» Brief
According to the page on RVF progressive indexing below, what determines the most-accessed region whose neighbor lists Layer B holds?

» Extracted text
--------------------------------

13 KiB
RVF Progressive Indexing
1. Index as Layers of Availability
Traditional HNSW serialization is all-or-nothing: either the full graph is loaded, or nothing works. RVF decomposes the index into three layers of availability, each independently useful, each stored in separate INDEX_SEG segments.
Layer C: Full Adjacency
+--------------------------------------------------+
| Complete neighbor lists for every node at every |
| HNSW level. Built lazily. Optional for queries. |
| Recall: >= 0.95 |
+--------------------------------------------------+
^ loaded last (seconds to minutes)
|
Layer B: Partial Adjacency
+--------------------------------------------------+
| Neighbor lists for the most-accessed region |
| (determined by temperature sketch). Covers the |
| hot working set of the graph. |
| Recall: >= 0.85 |
+--------------------------------------------------+
^ loaded second (100ms - 1s)
|
Layer A: Entry Points + Coarse Routing
+--------------------------------------------------+
| HNSW entry points. Top-layer adjacency lists. |
| Cluster centroids for IVF pre-routing. |
| Always present. Always in Level 0 hotset. |
| Recall: >= 0.70 |
+--------------------------------------------------+
^ loaded first (< 5ms)

--------------------------------

» Information provided
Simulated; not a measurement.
{"formula": "NaAgZn2F6", "space_group": "C2/c", "property": "relaxed structure and formation energy", "method": {"name": "r²SCAN", "program": "dft", "known_error": "On oxides and halides in our tests, it missed measured formation enthalpies by 0.07 eV per atom and volumes by 1% on average. Its competing phases and elements may have used any of our builds. Put on one zero, their energies agreed within 0.13 meV per atom in nine of ten, but about one magnetic run in fifty ended in another state."}, "notes": ["The hull is built from a list of measured and predicted phases of these elements, in the same method. Most of those were relaxed by a learned potential and then loosely by DFT, which in a few left the potential's cell as it was.", "In our tests the cohesive energies of 22 transition metals missed by 0.4 eV per atom on average, and a compound carries its elements' errors in proportion.", "A label such as F1 counts that element's sites, in the structure's order.", "The formation energy is relative to bcc Na, fcc Ag, hcp Zn and F₂ molecules.", "Our list of phases has no other structure of this formula, so none was compared.", "r²SCAN puts Cu's and Ag's filled d levels too high, so such a compound's gap is typically 1 to 2 eV too narrow, and can close."], "values": {"formation_energy_eV_per_atom": -2.338, "energy_above_hull_meV_per_atom": 61, "cohesive_energy_eV_per_atom": 3.55, "band_gap_eV": 2.66, "gap_is_direct": false, "least_direct_gap_eV": 2.69, "density_g_per_cm3": 4.74, "volume_Å3_per_atom": 13.16, "magnetic_order": "none", "dimensions_of_bonding": 3, "is_polar": false, "nearest_neighbours_Å": {"Zn–F": 1.9, "Na–F": 2.21, "Ag–F": 2.48}, "neighbours": {"Na": "6 F (2 at 2.21, 2 at 2.24 and 2 at 2.30 Å)", "Ag": "8 F (2 at 2.48, 2 at 2.51 and 4 at 2.70 Å)", "Zn": "5 F at 1.90 to 2.10 Å", "F1": "1 Zn at 1.90 Å, 2 Na at 2.24 and 2.30 Å and 1 Ag at 2.48 Å", "F2": "2 Zn at 1.97 and 2.03 Å (113° apart) and 2 Ag at 2.51 and 2.70 Å", "F3": "2 Zn at 1.95 and 2.10 Å, 1 Na at 2.21 Å and 1 Ag at 2.70 Å"}, "shortest_distances_of_other_pairs_Å": {"Zn–Zn": 3.15, "Na–Na": 3.17, "Na–Zn": 3.28, "Ag–Zn": 3.45, "Na–Ag": 3.51, "Ag–Ag": 3.92}, "lowest_mixture_of_other_formulas": [{"formula": "AgZnF3", "space_group": "R-3c", "share_of_atoms": 0.5, "formation_energy_eV_per_atom": -2.028, "structure_is_by_analogy": true}, {"formula": "NaZnF3", "space_group": "Pnma", "share_of_atoms": 0.5, "formation_energy_eV_per_atom": -2.77, "structure_is_from": "the Materials Project"}], "energy_above_that_mixture_meV_per_atom": 61}, "structure": {"cell": {"a": 11.014, "b": 8.699, "c": 5.517, "beta": 95.06}, "sites": [["Na", "4e", 0, 0.0898, 0.25], ["Ag", "4e", 0, 0.6598, 0.25], ["Zn", "8f", 0.2456, 0.3917, 0.1763], ["F", "8f", 0.1093, 0.1117, 0.6104], ["F", "8f", 0.1501, 0.4709, 0.4489], ["F", "8f", 0.1539, 0.2041, 0.093]], "relaxed_in": "r²SCAN", "before_relaxation": {"source": "a calculated one from the Alexandria database", "space_group": "C2/c", "cell": {"a": 11.227, "b": 9.035, "c": 5.661, "beta": 95.85}, "sites": [["Na", "4e", 0, 0.0916, 0.25], ["Ag", "4e", 0, 0.6661, 0.25], ["Zn", "8f", 0.245, 0.392, 0.1676], ["F", "8f", 0.1099, 0.1083, 0.6161], ["F", "8f", 0.1508, 0.4795, 0.4288], ["F", "8f", 0.1522, 0.2079, 0.0917]]}}, "notes_on_the_results": {"notes": ["DFT reaches this structure both by itself and after a learned potential has taken the relaxation's first steps. No distortion of lower symmetry was looked for, except any that an order of spins or orbitals brings, so the crystal may be unstable against one.", "Through its 6 F, Na shares edges with 2 Na and 3 Ag, and corners with 8 Zn. Through its 8 F, Ag shares edges with 3 Na, 2 Ag and 6 Zn, and corners with 2 Zn. Through its 5 F, Zn shares edges with 3 Ag and 1 Zn, and corners with 4 Na, 1 Ag and 2 Zn (Zn–F–Zn 113°).", "No moments survive from a start with parallel spins.", "The band gap is indirect, from a point near k = (0.71, 0, 0.42) to Γ. The least direct gap lies at Γ. Here k is in the reciprocal axes of the conventional cell."]}, "run_times": {"relaxation_and_ground_state": ["The learned potential PET-MAD, first guess at the structure, which DFT may not use (20 atoms): 10 s on 4 vCPUs (AMD EPYC).", "r²SCAN single point, 2 runs (20 atoms, spin-polarised): 24 s (36 k-points) and 24 s (30 k-points) on 4 vCPUs (Intel Xeon).", "r²SCAN single point (20 atoms, 180 k-points): 11 s on 16 vCPUs (Intel Xeon).", "r²SCAN relaxation, 2 runs (20 atoms): 9 s (36 k-points, 6 steps) and 13 s (24 k-points, 7 steps) on 16 vCPUs (Intel Xeon).", "r²SCAN single point with band energies (20 atoms, 32 k-points, bands at 92 k-points): 19 s on 16 vCPUs (Intel Xeon).", "r²SCAN single point with band energies (20 atoms, 32 k-points, bands at 16 k-points): 15 s on 4 vCPUs (Intel Xeon).", "Together these used 19 vCPU-minutes."]}}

--------------------------------

» Answer to this task
The temperature sketch.